Today I received several Barry Manilow CDs. Yes, I said Barry Manilow. I'll wait until you finish snickering. Done yet? Sigh. Okay, now let's discuss unknown Manilow songs. Not unknown to his fans, of course, but his albums contained gems that did not become hits and so you might be unfamiliar with them. Such as "Sweetwater Jones," "Sandra," "A Linda Song," "Starting Again," "All The Time," "Losing Touch," "Early Morning Strangers," "The Two Of Us," and so on.
I suspect those songs and others like them weren't hits because they were, for the most part, songs about sorrow and alienation. "Sandra," for instance, tells the story of the perfect housewife who one day "... was doing the dishes when a glass fell and broke on the tile and she cut her wrists quite by mistake. It was real touch and go for a while." Or "The Two Of Us," which tells about a couple who made a life together because they were afraid of being alone, and now they have nothing to fear "except the rest of their lives together." These aren't feel good songs, and you sure couldn't dance to them.
Many of his non-hit songs are complicated, expressing adult emotions of regret and abiding sadness. For some reason, those were songs that resounded with me when I was teenager growing up in a small Eastern Oklahoma town. Weirdly enough, although the songs may seem depressing, they helped me weather those years. It was like I had found someone who knew exactly what I felt at times. I wasn't alone.
Manilow fans have taken some hits over the years. His songs have been ridiculed for being too maudlin, too depressing, too uncool. And age has certainly taken its toll on his voice. But he continues to perform to sell-out audiences in Las Vegas, and his Songs of the Fifties entered the Billboard chart at #1. Not bad.

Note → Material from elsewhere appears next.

[6.355, 8.827, 11.335], [6.308, 10.396, 9.3], [4.188, 5.911, 13.397], [4.19, 7.417, 15.477], [6.311, 8.9, 15.465], [6.337, 10.403, 13.377], [8.349, 11.868, 17.499], [8.374, 1.496, 19.645], [2.142, 2.97, 19.682], [2.104, 4.463, 17.534], [8.343, 11.858, 21.778], [8.372, 1.5, 23.827], [2.1, 2.934, 23.793], [2.105, 4.467, 21.746], [8.346, 5.96, 17.543], [8.369, 7.406, 19.649], [2.098, 8.828, 19.639], [2.107, 10.378, 17.536], [8.385, 5.923, 21.737], [8.368, 7.406, 23.826], [2.103, 8.818, 23.834], [2.108, 10.378, 21.743], [4.241, 0.035, 17.54], [4.221, 1.494, 19.646], [6.256, 3.027, 19.641], [6.288, 4.461, 17.533], [4.247, 0.026, 21.739], [4.218, 1.497, 23.828], [6.293, 2.99, 23.831], [6.289, 4.464, 21.745], [4.243, 5.97, 17.537], [4.22, 7.407, 19.649], [6.295, 8.912, 19.645], [6.285, 10.371, 17.535], [4.205, 5.933, 21.743], [4.22, 7.406, 23.826], [6.288, 8.902, 23.828], [6.286, 10.37, 21.743], [8.349, 11.868, 25.888], [8.374, 1.496, 28.034], [2.142, 2.97, 28.071], [2.104, 4.463, 25.923], [8.343, 11.858, 30.168], [8.372, 1.5, 32.216], [2.1, 2.934, 32.182], [2.105, 4.467, 30.136], [8.346, 5.96, 25.932], [8.369, 7.406, 28.038], [2.098, 8.828, 28.028], [2.107, 10.378, 25.925], [8.385, 5.923, 30.126], [8.368, 7.406, 32.215], [2.103, 8.818, 32.224], [2.108, 10.378, 30.132], [4.241, 0.035, 25.929], [4.221, 1.494, 28.035], [6.256, 3.027, 28.031], [6.288, 4.461, 25.923], [4.247, 0.026, 30.128], [4.218, 1.497, 32.217], [6.293, 2.99, 32.221], [6.289, 4.464, 30.135], [4.243, 5.97, 25.926], [4.22, 7.407, 28.038], [6.295, 8.912, 28.034], [6.285, 10.371, 25.925], [4.205, 5.933, 30.132], [4.22, 7.406, 32.215], [6.288, 8.902, 32.217], [6.286, 10.37, 30.132]]}, "superlattice_after_relaxing": {"cell_A": [[8.393, 0.0, 0.0], [0.0, 11.87, 0.0], [0.0, 0.0, 33.272]], "symbols": ["Mg", "S", "Mg", "S", "Mg", "Se", "Mg", "Se", "Mg", "S", "Mg", "Se", "Mg", "Se", "Mg", "Se", "Mg", "Se", "Mg", "Se", "Mg", "Se", "Mg", "Se", "Mg", "Se", "Mg", "Se", "Mg", "Se", "Mg", "Se", "Mg", "S", "Mg", "S", "Mg", "Se", "Mg", "Se", "Mg", "S", "Mg", "Se", "Mg", "Se", "Mg", "Se", "Mg", "Se", "Mg", "Se", "Mg", "Se", "Mg", "Se", "Mg", "Se", "Mg", "Se", "Mg", "Se", "Mg", "Se", "In", "As", "In", "As", "In", "P", "In", "P", "In", "P", "In", "As", "In", "P", "In", "As", "In", "P", "In", "P", "In", "P", "In", "P", "In", "P", "In", "P", "In", "P", "In", "P", "In", "As", "In", "As", "In", "P", "In", "P", "In", "P", "In", "As", "In", "P", "In", "As", "In", "P", "In", "P", "In", "P", "In", "P", "In", "P", "In", "P", "In", "P", "In", "P"], "positions_A": [[8.393, 0.047, 1.082], [0.014, 1.464, 3.101], [2.035, 2.901, 3.018], [2.072, 4.419, 1.056], [0.008, 0.003, 5.088], [0.011, 1.462, 7.205], [2.088, 2.977, 7.241], [2.076, 4.407, 5.106], [0.068, 5.909, 1.07], [0.011, 7.357, 3.084], [2.034, 8.774, 3.101], [2.075, 10.371, 1.086], [8.396, 5.922, 5.082], [0.008, 7.352, 7.212], [2.092, 8.847, 7.192], [2.078, 10.349, 5.121], [4.197, 11.844, 0.999], [4.184, 1.468, 3.081], [6.36, 2.841, 3.085], [6.318, 4.444, 1.076], [4.194, 11.807, 5.131], [4.183, 1.462, 7.206], [6.302, 2.925, 7.198], [6.317, 4.411, 5.113], [4.125, 5.826, 1.02], [4.188, 7.366, 3.077], [6.361, 8.758, 3.075], [6.318, 10.368, 1.062], [4.194, 5.855, 5.132], [4.189, 7.352, 7.215], [6.303, 8.837, 7.196], [6.319, 10.342, 5.109], [8.391, -0.012, 9.304], [0.013, 1.461, 11.281], [2.033, 2.904, 11.213], [2.076, 4.407, 9.253], [-0.003, -0.007, 13.266], [-0.023, 1.455, 15.388], [2.093, 2.921, 15.398], [2.069, 4.402, 13.297], [0.063, 5.862, 9.31], [0.011, 7.345, 11.292], [2.032, 8.772, 11.286], [2.076, 10.345, 9.264], [8.386, 5.916, 13.303], [-0.024, 7.402, 15.413], [2.097, 8.855, 15.381], [2.072, 10.348, 13.303], [4.197, 11.795, 9.265], [4.181, 1.467, 11.308], [6.358, 2.847, 11.304], [6.316, 4.415, 9.278], [4.2, 11.783, 13.35], [4.219, 1.456, 15.426], [6.3, 2.988, 15.486], [6.321, 4.398, 13.344], [4.132, 5.795, 9.266], [4.184, 7.353, 11.301], [6.359, 8.751, 11.29], [6.315, 10.338, 9.271], [4.2, 5.831, 13.357], [4.221, 7.403, 15.401], [6.297, 8.937, 15.469], [6.322, 10.338, 13.315], [8.361, 11.812, 17.624], [8.379, 1.574, 19.66], [2.142, 3.063, 19.673], [2.109, 4.46, 17.466], [8.345, 11.93, 21.799], [8.372, 1.565, 23.855], [2.099, 3.003, 23.821], [2.104, 4.529, 21.766], [8.357, 5.917, 17.674], [8.373, 7.481, 19.677], [2.096, 8.916, 19.617], [2.118, 10.367, 17.45], [8.387, 5.992, 21.765], [8.37, 7.472, 23.854], [2.102, 8.888, 23.85], [2.106, 10.44, 21.749], [4.23, -0.004, 17.693], [4.218, 1.576, 19.685], [6.258, 3.109, 19.642], [6.284, 4.483, 17.507], [4.245, 0.092, 21.771], [4.217, 1.565, 23.857], [6.293, 3.056, 23.851], [6.291, 4.528, 21.764], [4.232, 5.946, 17.666], [4.216, 7.486, 19.683], [6.296, 8.987, 19.657], [6.278, 10.384, 17.525], [4.203, 5.998, 21.772], [4.219, 7.472, 23.854], [6.289, 8.968, 23.854], [6.287, 10.436, 21.768], [8.35, 11.936, 25.923], [8.371, 1.545, 28.086], [2.139, 3.023, 28.111], [2.102, 4.524, 25.962], [8.349, 11.93, 30.25], [8.392, 1.53, 32.327], [2.094, 2.957, 32.156], [2.107, 4.542, 30.168], [8.347, 6.027, 25.963], [8.366, 7.474, 28.069], [2.096, 8.895, 28.058], [2.106, 10.442, 25.95], [8.39, 6.0, 30.166], [8.392, 7.386, 32.304], [2.1, 8.799, 32.179], [2.112, 10.447, 30.169], [4.239, 0.1, 25.956], [4.224, 1.553, 28.063], [6.259, 3.091, 28.05], [6.289, 4.527, 25.944], [4.243, 0.111, 30.176], [4.198, 1.53, 32.289], [6.299, 2.945, 32.125], [6.287, 4.542, 30.147], [4.242, 6.034, 25.957], [4.223, 7.478, 28.064], [6.296, 8.99, 28.063], [6.286, 10.44, 25.95], [4.201, 6.021, 30.171], [4.199, 7.383, 32.315], [6.294, 8.812, 32.142], [6.283, 10.435, 30.178]]}, "run_times": ["r²SCAN+rVV10 relaxation of a strained layer in VASP, 2 runs (32 atoms): 1,262 to 6,605 s each on 16 vCPUs (AMD EPYC, Intel Xeon).", "r²SCAN and HSE06 levels of a strained layer in VASP, 2 runs (32 atoms): 2,073 to 2,191 s each on 16 vCPUs (AMD EPYC, Intel Xeon).", "r²SCAN levels of a strained layer, without and with spin–orbit coupling, in VASP, 2 runs (32 atoms): 382 to 1,480 s each on 16 vCPUs (AMD EPYC, Intel Xeon).", "r²SCAN relaxation of the superlattice in VASP (128 atoms): 3,050 s on 60 vCPUs (AMD EPYC)."]}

Not bad at all. Not bad. Not bad at all.
For me, I will always be a fan, if only for the fact that those songs recall my teenage years when I was young and naive enough to believe in everlasting love and moonlight and a thousand other things that didn't survive my transition to adulthood. So I think I will put on a Manilow CD and get lost in the songs. Talk to you later.
4 comments:
yes I have noticed the depressing lyrics and still like him too. I always though it was smooth voice I liked.
Roen
I like Barry Manilow. His work also resounded with me when I was a teenager.
Do you have "Singin' with the Big Bands"?
I'm with you, I like him, too. I've been to a few of his concerts and he's an excellent showman.
I really like "All the Time." :)
He is smooth, Roen.
Yes, I do, Jean. Good CD.
FF, All The Time is one of my favorites.